Published November 23, 2006
DULUTH — There’s a lot more going on in church planting in Georgia than meets the eye, say church planters and sponsoring pastors who attended the Missional Impact Church Planter and Partner Rally on Nov. 13. The breakfast gathering was held in conjunction with the annual meeting of the GBC, held nearby at the Gwinnett Arena.
Nearly 100 individuals attended the session hosted by Cross Pointe Church at Gwinnett Center. The meeting, which was sponsored by the state convention’s New Church Development Ministries and New Work Fellowship, launched the statewide Missional Impact Group initiative.
Passion and enthusiasm
“I think it helped those who attended to realize that there is more going on ‘out there’ in church planting in Georgia than what we hear about,” said Butch Butcher of Loganville. Butcher, who started Summit Baptist Church in March 1994, noted that his congregation has become a mother church to other new works and is encouraging other churches to become involved in a sponsoring role.
“We just launched The Church at The Grove in Walnut Grove in September and gave it two of our staff and about 30 families, including five deacon families. They are now averaging 150 and virtually meet in our backyard, just two miles from our primary campus,” he said.
“It was a real blessing to hear the passion and enthusiasm of those young church planters who attended the meeting. I remember my early years at Summit. It’s exciting to be on the ground floor of a new church start.”
Butcher’s congregation is also helping start another congregation, The Summit at Madison.

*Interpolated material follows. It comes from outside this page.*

last mostly in a few cases. Cross-sections typically moved under twofold, but at worst by over 10⁵ (in Ge). Searching 26 crossings in all coordinates changed their barriers by about 20% of their mean, and lowered 5 by over 0.1 eV. In a small cell, VASP's HSE06 repeated 172 sums of the two relaxation energies to 0.3% of their mean in the wider gaps, and to 0.5% in the narrower. In one more it ended in another electronic state, and was 55% higher. Searching 61 defects again, with three times the random moves, found a lower state at 7 of their 183 stable charges (4%).", "definitions": "Q is the mass-weighted distance along the straight line from the higher charge's minimum (x = 0) to the lower's (x = 1). A charge's relaxation energy is its energy at the other's structure above its own minimum. Its phonon energy is from the cell's curvature along Q about that minimum, and its Huang–Rhys factor counts the phonons in its relaxation. A barrier on the curves is the least classical energy at which the two states meet, with the carrier at its band's edge. Tunnelling or a crossing off the line can make a real activation energy far lower, and a repulsive centre's field adds to it. Marcus's is (released − λ)²/4λ, for the mean relaxation energy λ, where the two are within twofold. A capture is inverted if it releases more than the final charge's relaxation energy. Light's energies are vertical ones, between the level and that band's edge. They're given where they lie in the gap and both charges keep the carrier on the defect, and don't show that it glows. A width is at half height, for a Gaussian. A cross-section is for direct capture by many phonons alone, into one final structure, and is the coefficient over √(3kT/m), with the density-of-states mass. It leaves out capture through excited or hydrogen-like states, other vibrations, Auger capture and light, so a real one can be far larger. The carrier is taken to be in its band, though many oxides trap holes by themselves. A host's atom between the sites, with an empty site beside it, has sometimes just swung aside by about 1 Å, with its bonds whole. A small v is a vacancy.", "notes_with_values_in_HSE06_unless_they_name_another_method": ["Some of these results are doubtful; see the notes after them."], "band_gap_eV": {"HSE06": 3.21, "DD-r²SCAN": 3.69, "HISS": 4.06, "r²SCAN": 2.36}, "level_above_valence_band_eV": {"HSE06": 0.43, "DD-r²SCAN": 0.7, "HISS": 0.9, "r²SCAN": -0.12}, "distance_between_the_minima_u½Å": {"HSE06": 3.63, "DD-r²SCAN": 3.65, "HISS": 3.72, "r²SCAN": 3.52}, "longest_move_of_an_atom_Å": {"HSE06": 0.24, "DD-r²SCAN": 0.24, "HISS": 0.24, "r²SCAN": 0.23}, "part_of_each_relaxation_energy_from_ions_beyond_the_cell_eV": 0.14, "states": [{"charge": 3, "net_spin_μB": 1, "structure_in_HSE06": "One Si lies 0.92 Å from a 4-fold site of Ga, with 4 N at 1.75 to 1.90 Å and 3 Ga at 2.64 Å. A 4-fold site of N is empty, 2.88 Å from the Si.", "relaxation_is_a_rough_one_from_an_extended_curve_in": "r²SCAN", "relaxation_energy_eV": {"HSE06": 0.89, "DD-r²SCAN": 0.93, "HISS": 1.03, "r²SCAN": 0.76}, "phonon_energy_meV": {"HSE06": 22, "DD-r²SCAN": 22, "HISS": 23, "r²SCAN": 21}, "Huang_Rhys_factor": {"HSE06": 36.0, "DD-r²SCAN": 37.0, "HISS": 41.0, "r²SCAN": 32.0}}, {"charge": 2, "net_spin_μB": 0, "structure_in_HSE06": "One Si lies 0.92 Å from a 4-fold site of Ga, with 4 N at 1.74 to 1.92 Å and 3 Ga at 2.64 Å. A 4-fold site of N is empty, 2.88 Å from the Si.", "relaxation_energy_eV": {"HSE06": 1.0, "DD-r²SCAN": 1.02, "HISS": 1.09, "r²SCAN": 0.92}, "phonon_energy_meV": {"HSE06": 25, "DD-r²SCAN": 25, "HISS": 25, "r²SCAN": 25}, "Huang_Rhys_factor": {"HSE06": 36.0, "DD-r²SCAN": 37.0, "HISS": 39.0, "r²SCAN": 33.0}}], "electron_capture": {"reaction": "Si_Ga–v_N(+3) + e⁻ → Si_Ga–v_N(+2)", "centre": "attractive", "energy_released_eV": {"HSE06": 2.79, "DD-r²SCAN": 2.99, "HISS": 3.15, "r²SCAN": 2.49}, "barrier_rests_on_an_extended_curve_in": "HSE06, DD-r²SCAN and HISS", "barrier_on_the_curves_eV": {"HSE06": 0.95, "DD-r²SCAN": 1.17, "HISS": 1.21, "r²SCAN": 0.77}, "Marcus's_barrier_eV": {"HSE06": 0.89, "DD-r²SCAN": 1.04, "HISS": 1.03, "r²SCAN": 0.8}, "emitted_light_eV": {"HSE06": 1.78, "DD-r²SCAN": 1.97, "HISS": 2.07, "r²SCAN": 1.56}, "its_width_at_0_K_eV": {"HSE06": 0.42, "DD-r²SCAN": 0.42, "HISS": 0.43, "r²SCAN": 0.41}, "doubts_on_the_cross_section": "An attractive centre often captures much faster through its hydrogen-like states.", "direct_multiphonon_cross_section_at_300_K_cm²": {"HSE06": 2.4e-21, "DD-r²SCAN": 5.1e-23, "HISS": 1.1e-23, "r²SCAN": 1e-19}, "its_range_among_the_hybrids_in_decades": 2.3, "in_HSE06": {"coupling_eV_per_u½Å": 0.073, "coupling_taken_at": "Si_Ga–v_N(+2)", "Sommerfeld_factor_at_300_K": 22.0, "coefficient_at_300_K_cm³_per_s": 6.3e-14, "cross_section_cm²": {"150 K": 4.7e-23, "450 K": 7e-20}, "its_activation_energy_near_300_K_eV": 0.2}}, "hole_capture": {"reaction": "Si_Ga–v_N(+2) + h⁺ → Si_Ga–v_N(+3)", "centre": "repulsive", "energy_released_eV": {"HSE06": 0.43, "DD-r²SCAN": 0.7, "HISS": 0.9, "r²SCAN": -0.12}, "barrier_on_the_curves_eV": {"HSE06": 0.07, "DD-r²SCAN": 0.02, "HISS": 0.0, "r²SCAN": 0.29}, "Marcus's_barrier_eV": {"HSE06": 0.07, "DD-r²SCAN": 0.02, "HISS": 0.01, "r²SCAN": 0.28}, "absorbed_light_that_frees_the_carrier_eV": {"HSE06": 1.43, "DD-r²SCAN": 1.72, "HISS": 1.99, "r²SCAN": 0.8}, "doubts_on_the_cross_section": "The coupling along the line is very weak, as it is where symmetry forbids it, so other vibrations, or a band just past the edge, may carry the capture. A point charge overstates the repulsion of so heavy or weakly screened a carrier.", "direct_multiphonon_cross_section_at_300_K_cm²": {"HSE06": 3.5e-22, "DD-r²SCAN": 3.1e-21, "HISS": 4.9e-21, "r²SCAN": "under 1e-24"}, "its_range_among_the_hybrids_in_decades": 1.1, "in_HSE06": {"coupling_eV_per_u½Å": 0.0015, "coupling_taken_at": "Si_Ga–v_N(+3)", "Sommerfeld_factor_at_300_K": 7.2e-05, "coefficient_at_300_K_cm³_per_s": 3.5e-15, "cross_section_cm²": {"150 K": 6e-24, "450 K": 2.2e-21}, "its_activation_energy_near_300_K_eV": 0.13}}, "agreement_between_methods": {"the_level_lies": {"in the gap's lower half": "HSE06, DD-r²SCAN and HISS", "outside the gap": "r²SCAN"}, "the_lower_barrier_on_the_curves_is": {"the hole's": "HSE06, DD-r²SCAN, HISS and r²SCAN"}, "the_electron's_capture_is": {"inverted": "HSE06, DD-r²SCAN, HISS and r²SCAN"}, "the_hole's_capture_is": {"not inverted": "HSE06, DD-r²SCAN, HISS and r²SCAN"}, "range_of_λ_among_the_hybrids_as_percent_of_its_mean": 11}, "atoms_in_HSE06": {"orbital_that_takes_the_carrier": "By Löwdin's projections at x = 0.5 and one k-point, which can make like atoms differ, it has 18% on Ga1 (mostly p), 18% on Ga3 (mostly p) and 18% on Ga2 (mostly p), and 8% on the half of the atoms that is furthest from the defect.", "bonds_and_near_distances_that_change_most_Å_from_+3_to_+2": ["Ga3–Ga1 3.415 → 3.012", "Ga2–Ga1 3.413 → 3.013", "Ga3–Ga2 3.414 → 3.014", "Ga2–N7 1.900 → 1.954", "Ga3–N8 1.900 → 1.953", "Ga1–N9 1.899 → 1.953", "N10–Ga1 1.899 → 1.953", "N5–Ga2 1.898 → 1.951", "N6–Ga3 1.898 → 1.951"], "shortest_distances_between_a_vacancy's_neighbours_Å": ["Ga–Ga 3.41 → 3.01 (3.18 in the perfect crystal)", "Ga–Ga 3.41 → 3.01 (3.18 in the perfect crystal)", "Ga–Ga 3.41 → 3.01 (3.18 in the perfect crystal)", "Ga–Si 4.09 → 3.94 (3.18 in the perfect crystal)", "Ga–Si 4.10 → 3.95 (3.18 in the perfect crystal)", "Ga–Si 4.10 → 3.95 (3.18 in the perfect crystal)"], "columns": "atom | place at x = 0, in Å from the defect's middle | move to x = 1, in Å | moments at x = 0 and 1, in μB | Bader charges likewise", "nearest_atoms": ["Si1 | 0.00 0.00 -1.44 | 0.00 0.00 0.00 | 0.02 0.00 | 3.10 3.10", "N1 | -1.50 -0.86 -1.17 | 0.00 0.00 -0.01 | 0.01 0.00 | -1.96 -1.96", "N2 | 1.49 -0.86 -1.17 | 0.00 0.00 -0.01 | 0.01 0.00 | -1.96 -1.96", "N3 | 0.00 1.73 -1.17 | 0.00 0.00 -0.01 | 0.01 0.00 | -1.96 -1.96", "N4 | 0.00 0.00 -3.34 | 0.00 0.00 -0.02 | 0.00 0.00 | -1.92 -1.92", "Ga1 | -1.71 -0.98 2.15 | 0.20 0.12 -0.05 | 0.18 0.00 | 1.42 1.28", "Ga2 | 0.00 1.97 2.15 | 0.00 -0.23 -0.05 | 0.18 0.00 | 1.42 1.28", "Ga3 | 1.71 -0.98 2.15 | -0.20 0.12 -0.05 | 0.18 0.00 | 1.42 1.28", "N5 | 1.58 2.73 1.43 | -0.02 -0.02 0.01 | 0.03 0.00 | -1.66 -1.67", "N6 | 3.16 0.01 1.43 | -0.04 -0.01 0.01 | 0.02 0.00 | -1.66 -1.67", "N7 | -1.58 2.73 1.43 | 0.02 -0.02 0.01 | 0.03 0.00 | -1.66 -1.67", "N8 | 1.58 -2.74 1.43 | -0.01 0.03 0.01 | 0.03 0.00 | -1.66 -1.67", "N9 | -3.16 0.00 1.43 | 0.04 -0.01 0.01 | 0.02 0.00 | -1.66 -1.67", "N10 | -1.58 -2.74 1.43 | 0.01 0.03 0.01 | 0.03 0.00 | -1.66 -1.67"]}, "curves_in_HSE06": {"columns": "x | Q in u½Å | the cell's energy in eV above its own minimum, of Si_Ga–v_N(+3) | of Si_Ga–v_N(+2). Brackets mark a point that the curve leaves out, as one charge's electrons are changing their state there or before it, and a dash one that wasn't obtained.", "points": ["-2.01 | -7.29 | 2.538 | (5.157)", "-1.44 | -5.21 | 1.380 | (3.961)", "-0.92 | -3.33 | 0.587 | 2.750", "-0.43 | -1.57 | 0.135 | 1.661", "0.00 | 0.00 | 0.000 | 0.861", "0.25 | 0.91 | 0.046 | 0.501", "0.50 | 1.81 | 0.187 | 0.230", "0.75 | 2.72 | 0.423 | 0.059", "1.00 | 3.63 | 0.750 | 0.000", "1.39 | 5.03 | (1.306) | 0.156", "1.75 | 6.35 | – | 0.622", "2.10 | 7.63 | – | 1.427", "2.45 | 8.89 | – | 2.639"]}, "host_crystal": {"primitive_cell_Å": ["3.1839 0.0000 0.0000", "-1.5920 2.7574 0.0000", "0.0000 0.0000 5.1846"], "supercell_matrix": [[3, -1, 1], [-2, -3, 2], [1, -2, -2]], "nearest_image_Å": 12.6, "means_over_directions_in_r²SCAN": {"optical_permittivity": 5.43, "static_permittivity": 9.95, "mean_longitudinal_optical_phonon_meV": 91}, "masses_of_one_band_and_valley_in_HSE06": {"electron": {"density_of_states": 0.2, "harmonic_mean": 0.2}, "hole": {"density_of_states": 1.4, "harmonic_mean": 0.51}}}, "notes_on_the_results": {"notes_with_values_in_HSE06_unless_they_name_another_method": ["Si_Ga–v_N(+3) is never the lowest charge (a negative U), by at least 0.14 eV: +4 and +2 are equal at 0.39 eV from the valence band's edge.", "This Si_Ga–v_N(+2) lies 0.18 eV above the lowest that was found at that charge, and so is metastable. The level between the two charges' lowest states is at 0.25 eV from the valence band's edge.", "In the search for starts this pair at +3 and +2 lay above its separated parts at every Fermi level, so there it isn't bound, and would last only while they can't move.", "In r²SCAN the level lies outside the gap, so one of the two charges would give up its carrier to a band."]}, "run_times": ["HSE06 relaxation and search for lower electronic states in our DFT code, 4 runs (155 atoms): 22 to 24 s each on one H200.", "HSE06 in our DFT code: both charges' relaxations, the points of both curves, and the searches for lower electronic states (155 atoms): 134 s on one H200.", "HSE06 relaxation of the perfect supercell, and band edges in the primitive cell, in our DFT code (156 atoms): 19 s on one H200.", "HSE06 electron–phonon couplings with the band edges in our DFT code (155 atoms): 104 s on one H200.", "DD-r²SCAN in our DFT code: both charges' relaxations, the points of both curves, and the searches for lower electronic states (155 atoms): 196 s on one H200.", "DD-r²SCAN relaxation of the perfect supercell, and band edges in the primitive cell, in our DFT code (156 atoms): 17 s on one H200.", "HISS in our DFT code: both charges' relaxations, the points of both curves, and the searches for lower electronic states (155 atoms): 198 s on one H200.", "HISS relaxation of the perfect supercell, and band edges in the primitive cell, in our DFT code (156 atoms): 28 s on one H200.", "r²SCAN in our DFT code: both charges' relaxations, the points of both curves, and the searches for lower electronic states (155 atoms): 630 s on 32 vCPUs (AMD EPYC).", "r²SCAN relaxation of the perfect supercell, and band edges in the primitive cell, in our DFT code (156 atoms): 12 s on one H200."]}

David Rathel, senior pastor at Rivertown Church in Columbus, said he was “greatly encouraged” by the multiplication of new churches in the state in recent years. His five-year-old congregation is involved in starting LifePointe Church, also in Columbus.
“I strongly believe that churches need to be born in the generation they are trying to reach to be most effective with that generation. We have had so much change in recent years that many times it is difficult for older, more established churches to adapt to the newer formats used in reaching those with no church background,” he explained.
Rathel praised the Convention’s New Church Development department with providing visionary leadership and for creating a climate that encourages partnerships between churches and church planters.
GBC Executive Director J. Robert White told the group that “every healthy church ought to engage in multiplication. It’s a fact that every healthy organism reproduces itself. If we are to effectively reach Georgia for Christ, we must plant many new churches across our state.
“A birth is always exciting and it is a great joy for us when Georgia Baptists can join hands cooperating together to birth new churches all across Georgia.”
Jim Millirons, who oversees the GBC’s church planting ministries, said he believes “with all my heart that God is orchestrating a church planting movement to impact every culture and community in Georgia. These new Georgia Baptist churches, in name and nature, will be God-birthed, and so by definition will be characterized by doctrinal purity and missional integrity.
“Though their biblical functions will take on the indigenous, cultural forms in context and perhaps look a little different, they will nonetheless affirm the Baptist Faith and Message (2000) as their doctrinal confession and the Cooperative Program as their best missional expression.”
Church planter/pastor Tyrone Barnett of Peace Baptist Church in Decatur noted the enthusiasm which others characterized as the driving force of the meeting.
“The world of church planting can be a very lonely place. We are a church planting church and it was great to be in the same room with those of like minds. It was just like being in the locker room of a football team; we got charged up to go out and take the world for Christ.”
The Georgia Baptist Convention added a record 103 churches in 2005, breaking the former record of 72 set the previous year. Brian Bloye, church planter/pastor of fast-growing West Ridge Church in Dallas, was keynote speaker for the event.